Write out each line of the material below exactly as given.

*** Opening of Provided data ***

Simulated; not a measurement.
{"formula": "Li2BaGeSe3S", "space_group": "Cm", "property": "band gap", "method": {"name": "HSE06, without phonons or spin–orbit coupling, but for the values that name the coupling", "program": "dft", "known_error": "In our tests on 150 semiconductors to which it gave 1 to 4 eV, HSE06 missed the measured gap by 0.3 eV on average, and was up to about 1 eV too narrow in ionic ones."}, "notes": ["Coordinates of k are in the reciprocal axes of the conventional cell."], "values": {"band_gap_eV": 2.45, "gap_type": "direct", "valence_top_at": "zone-boundary point k = (1, 0, −0.5)", "conduction_bottom_at": "zone-boundary point k = (1, 0, −0.5)", "least_direct_gap_eV": 2.45, "band_gap_with_spin_orbit_eV": 2.45}, "structure": {"cell": {"a": 8.273, "b": 9.832, "c": 6.332, "beta": 130.17}, "sites": [["Li", "4b", 0, 0.2415, 0], ["Ba", "2a", 0.4876, 0, 0.4935], ["Ge", "2a", 0.9943, 0, 0.5149], ["Se", "2a", 0.6359, 0, 0.1134], ["Se", "4b", 0.1551, 0.1955, 0.5073], ["S", "2a", 0.0215, 0, 0.8876]], "relaxed_in": "r²SCAN+rVV10", "starting_structure": "a calculated one from the Open Quantum Materials Database"}, "ground_state": {"method": "r²SCAN+rVV10", "program": "dft", "energy_above_hull_meV_per_atom": 4, "band_gap_eV": 1.86, "magnetic_order": "none"}, "notes_on_the_results": {"notes": ["Spin–orbit coupling doesn't change the gap in r²SCAN on this structure, and so is taken not to change HSE06's."]}, "run_times": {"this_property": ["HSE06 single point with band energies (8 atoms, 60 k-points, bands at 3 k-points): 24 s on 16 vCPUs (Intel Xeon).", "r²SCAN single point, 2 runs (8 atoms): 11 s (60 k-points) and 23 s (192 k-points) on 4 vCPUs (Intel Xeon).", "r²SCAN single point with band energies, 2 runs (8 atoms, 60 k-points): 7 s (bands at 5 k-points) and 20 s (bands at 104 k-points) on 4 vCPUs.", "r²SCAN+SOC single point with band energies (8 atoms, 60 k-points, with a search for the band edges over many further k-points): 33 s on 16 vCPUs (Intel Xeon).", "Together these used 19 vCPU-minutes.", "Of these, the runs added for a study of the band edges with spin–orbit coupling (methods run: r²SCAN, r²SCAN+SOC) used 13 vCPU-minutes.", "A calculation may also rest on runs that weren't added for it."]}}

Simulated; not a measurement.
{"formula": "BaLaScO4", "space_group": "I4mm", "property": "band gap", "method": {"name": "HSE06, without phonons or spin–orbit coupling, but for the values that name the coupling", "program": "dft", "known_error": "In our tests on crystals other than halides to which it gave 4 to 6 eV, HSE06 missed 14 measured band gaps by 0.4 eV on average, nearly always too narrow, and 28 edges of absorption by as much, either way."}, "notes": ["HSE06's band edges were sought on its k-mesh, at points where the ground state's bands lie at or near their edges, and where its own levels pointed to a narrower gap. So a place that symmetry doesn't fix is usually taken from those bands, and is only rough.", "Coordinates of k are in the reciprocal axes of the conventional cell."], "structure": {"cell": {"a": 4.08, "c": 12.904}, "sites": [["Ba", "2a", 0, 0, 0], ["La", "2a", 0, 0, 0.2857], ["Sc", "2a", 0, 0, 0.6454], ["O", "2a", 0, 0, 0.4697], ["O", "2a", 0, 0, 0.8097], ["O", "4b", 0, 0.5, 0.1585]], "relaxed_in": "r²SCAN", "starting_structure": "a calculated one from the Alexandria database"}, "values": {"band_gap_eV": 4.42, "gap_type": "indirect", "valence_top_at": "near k = (0.23, 0, 0)", "conduction_bottom_at": "zone-boundary point k = (0, 0, 1)", "least_direct_gap_eV": 4.6, "least_direct_gap_at": "zone-boundary point k = (0, 0, 1)", "band_gap_with_spin_orbit_eV": 4.42}, "ground_state": {"method": "r²SCAN", "program": "dft", "energy_above_hull_meV_per_atom": 47, "band_gap_eV": 3.38, "magnetic_order": "none"}, "notes_on_the_results": {"notes": ["Spin–orbit coupling doesn't change the gap in r²SCAN on this structure, and so is taken not to change HSE06's."]}, "run_times": {"this_property": ["HSE06 single point with band energies (7 atoms, 75 k-points, bands at 7 k-points): 12 s on 16 vCPUs (AMD EPYC).", "r²SCAN+SOC single point with band energies (7 atoms, 100 k-points, with a search for the band edges over many further k-points): 14 s on 16 vCPUs (AMD EPYC).", "Together these used 6.9 vCPU-minutes.", "Of these, the runs added for a study of the band edges with spin–orbit coupling (methods run: r²SCAN+SOC) used 3.7 vCPU-minutes.", "A calculation may also rest on runs that weren't added for it."]}}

*** Close of Provided data ***

-- Output below --
Simulated; not a measurement.
{"formula": "Li2BaGeSe3S", "space_group": "Cm", "property": "band gap", "method": {"name": "HSE06, without phonons or spin–orbit coupling, but for the values that name the coupling", "program": "dft", "known_error": "In our tests on 150 semiconductors to which it gave 1 to 4 eV, HSE06 missed the measured gap by 0.3 eV on average, and was up to about 1 eV too narrow in ionic ones."}, "notes": ["Coordinates of k are in the reciprocal axes of the conventional cell."], "values": {"band_gap_eV": 2.45, "gap_type": "direct", "valence_top_at": "zone-boundary point k = (1, 0, −0.5)", "conduction_bottom_at": "zone-boundary point k = (1, 0, −0.5)", "least_direct_gap_eV": 2.45, "band_gap_with_spin_orbit_eV": 2.45}, "structure": {"cell": {"a": 8.273, "b": 9.832, "c": 6.332, "beta": 130.17}, "sites": [["Li", "4b", 0, 0.2415, 0], ["Ba", "2a", 0.4876, 0, 0.4935], ["Ge", "2a", 0.9943, 0, 0.5149], ["Se", "2a", 0.6359, 0, 0.1134], ["Se", "4b", 0.1551, 0.1955, 0.5073], ["S", "2a", 0.0215, 0, 0.8876]], "relaxed_in": "r²SCAN+rVV10", "starting_structure": "a calculated one from the Open Quantum Materials Database"}, "ground_state": {"method": "r²SCAN+rVV10", "program": "dft", "energy_above_hull_meV_per_atom": 4, "band_gap_eV": 1.86, "magnetic_order": "none"}, "notes_on_the_results": {"notes": ["Spin–orbit coupling doesn't change the gap in r²SCAN on this structure, and so is taken not to change HSE06's."]}, "run_times": {"this_property": ["HSE06 single point with band energies (8 atoms, 60 k-points, bands at 3 k-points): 24 s on 16 vCPUs (Intel Xeon).", "r²SCAN single point, 2 runs (8 atoms): 11 s (60 k-points) and 23 s (192 k-points) on 4 vCPUs (Intel Xeon).", "r²SCAN single point with band energies, 2 runs (8 atoms, 60 k-points): 7 s (bands at 5 k-points) and 20 s (bands at 104 k-points) on 4 vCPUs.", "r²SCAN+SOC single point with band energies (8 atoms, 60 k-points, with a search for the band edges over many further k-points): 33 s on 16 vCPUs (Intel Xeon).", "Together these used 19 vCPU-minutes.", "Of these, the runs added for a study of the band edges with spin–orbit coupling (methods run: r²SCAN, r²SCAN+SOC) used 13 vCPU-minutes.", "A calculation may also rest on runs that weren't added for it."]}}

Simulated; not a measurement.
{"formula": "BaLaScO4", "space_group": "I4mm", "property": "band gap", "method": {"name": "HSE06, without phonons or spin–orbit coupling, but for the values that name the coupling", "program": "dft", "known_error": "In our tests on crystals other than halides to which it gave 4 to 6 eV, HSE06 missed 14 measured band gaps by 0.4 eV on average, nearly always too narrow, and 28 edges of absorption by as much, either way."}, "notes": ["HSE06's band edges were sought on its k-mesh, at points where the ground state's bands lie at or near their edges, and where its own levels pointed to a narrower gap. So a place that symmetry doesn't fix is usually taken from those bands, and is only rough.", "Coordinates of k are in the reciprocal axes of the conventional cell."], "structure": {"cell": {"a": 4.08, "c": 12.904}, "sites": [["Ba", "2a", 0, 0, 0], ["La", "2a", 0, 0, 0.2857], ["Sc", "2a", 0, 0, 0.6454], ["O", "2a", 0, 0, 0.4697], ["O", "2a", 0, 0, 0.8097], ["O", "4b", 0, 0.5, 0.1585]], "relaxed_in": "r²SCAN", "starting_structure": "a calculated one from the Alexandria database"}, "values": {"band_gap_eV": 4.42, "gap_type": "indirect", "valence_top_at": "near k = (0.23, 0, 0)", "conduction_bottom_at": "zone-boundary point k = (0, 0, 1)", "least_direct_gap_eV": 4.6, "least_direct_gap_at": "zone-boundary point k = (0, 0, 1)", "band_gap_with_spin_orbit_eV": 4.42}, "ground_state": {"method": "r²SCAN", "program": "dft", "energy_above_hull_meV_per_atom": 47, "band_gap_eV": 3.38, "magnetic_order": "none"}, "notes_on_the_results": {"notes": ["Spin–orbit coupling doesn't change the gap in r²SCAN on this structure, and so is taken not to change HSE06's."]}, "run_times": {"this_property": ["HSE06 single point with band energies (7 atoms, 75 k-points, bands at 7 k-points): 12 s on 16 vCPUs (AMD EPYC).", "r²SCAN+SOC single point with band energies (7 atoms, 100 k-points, with a search for the band edges over many further k-points): 14 s on 16 vCPUs (AMD EPYC).", "Together these used 6.9 vCPU-minutes.", "Of these, the runs added for a study of the band edges with spin–orbit coupling (methods run: r²SCAN+SOC) used 3.7 vCPU-minutes.", "A calculation may also rest on runs that weren't added for it."]}}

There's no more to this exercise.